KEVIN HARRIS: Because many believers are threatened, or at least have been in the past, by the Big Bang thinking that it would somehow negate the need or the evidence for God. Quite the contrary!

DR. CRAIG: Yes, quite the contrary! Because one needs to ask of what caused the Big Bang. I think perhaps the misunderstanding here is that a lot of laypeople think the Big Bang postulates the existence of a sort of super dense pellet which has existed from eternity and then a finite number of years ago sort of blew up. That's not the picture at all. According to the Big Bang, space and time, as you retreat into the past, contract down until they vanish. They reach a point at which space and time themselves came into existence with all the matter and energy in the universe, and there's simply nothing prior to it. So there's no explanation within the Big Bang model of where the universe came from or why the Big Bang occurred. There was no such pellet existing from eternity. The singularity is simply the initial boundary point at which space and time and all matter and energy come into being. It would be like the apex of a cone. If you imagine a cone with the point downward, as you go back in time that's the way space shrinks down until you reach the point of the cone, and that would be the singularity at which space and time come into being or if you're going back in time at which the universe just vanishes.

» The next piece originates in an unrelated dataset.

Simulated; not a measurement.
{"molecule": "ScI2(OH)", "what": "How hydroxodiiodoscandium ionises, takes up an electron and breaks into ions, in the gas", "formula": "HI2OSc", "ligands": {"OH": "hydroxo"}, "about": "Each species is calculated as one molecule in vacuum, in its lowest form found. Molecules are chosen to fill series, and some have never been made.", "series": ["The ions of MI2(OH), in the gas", "The ions of Sc(OH)X2, in the gas", "The ions of ScI₃₋ₙ(OH)ₙ, in the gas", "Ions by the loss of I from MI2(OH), in the gas", "Ions by the loss of X from Sc(OH)X2, in the gas", "Ions by the loss of OH from MI2(OH), in the gas", "Ions by the loss of OH from Sc(OH)X2, in the gas"], "method": {"program": "PySCF 2.15.1, with density fitting. Our own code converges most of its orbitals, by direct minimisation, moves the atoms, and does some of its sums in a faster order.", "structures": "Relaxed in ωB97X-D3(BJ) and def2-TZVP (def2-SVP on C and H past 12 atoms), with core potentials beyond Kr, and with diffuse s and p functions for an anion. Differences of its forces gave the harmonic vibrations.", "search": "A neutral's shapes, conformers and spins were searched with the learned potential OrbMol-v2, and then with DFT. Each ion was relaxed in its likely spins, first in def2-SVP, from the neutral's structure, from forms that the potential proposed and, with up to 8 atoms, from stretched and bent ones. It's the lowest form that any start reached, even if its bonds changed. Other isomers weren't searched for, and may lie lower.", "energies": "Differences of single points on those structures, with all electrons and scalar relativity (X2C), in x2c-TZVPPall with diffuse s, p and d functions (on H, x2c-TZVPall with a diffuse s). Each electronic state is the lowest found in ωB97X-D3(BJ), and the other methods start from it. Open shells are unrestricted, and so is a singlet where that was found to lower it. The main method is ωB97M-V, whose VV10 term is added after convergence, and B2GP-PLYP is a double hybrid. Each species has the spin that is lowest in ωB97M-V, unless all three other functionals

KEVIN HARRIS: I'm taking notes like I'm hoping many of our listeners are doing at this point. Hubble's telescope actually gave us some insight into the Big Bang.

DR. CRAIG: Now, do you mean Hubble's original telescope or do you mean the thing that's named after Hubble that's orbiting the Earth?

KEVIN HARRIS: Well, I would mean the original one.

DR. CRAIG: Right, right. Edwin Hubble was a great pioneer of American astronomy. What Hubble discovered in 1929 was that the light coming to us from distant galaxies appears to be redder than one might expect. As Hubble turned his telescope upon all directions of the night sky, he found that this redshift in the light from distant galaxies is universal across the sky. Hubble explained this redshift as due to the fact that the galaxies are moving away from us. Because they are moving away, the light rays that they send to us are stretched as the galaxies move away and so they appear to be redder than they would if the galaxies were stationary with respect to us. Incredibly, what Hubble had discovered was the expansion of the universe predicted by the Russian mathematician Alexander Friedmann and the Belgian astronomer Georges Lemaître on the basis of Einstein's general theory of relativity. It was a virtual turning point in the history of science.

KEVIN HARRIS: There's something else called the microwave background?

DR. CRAIG: Yes, during the 1930s and 40s, George Gamow, another great American physicist, reckoned that if the Big Bang model were true – if the universe is, in fact, expanding in the way the model says – that there should be a sort of relic radiation throughout the universe, a kind of radiation background that would be a vestige of an earlier, very hot, very dense state of the universe. He estimated that this would be somewhere around 4 or 5 degrees above absolute zero – just absolutely frigid. Unexpectedly, serendipitously, this microwave background radiation was discovered in 1965 by two scientists working for the Bell Telephone Laboratories and constitutes one of the greatest confirmations of the Big Bang model and the expansion of the universe.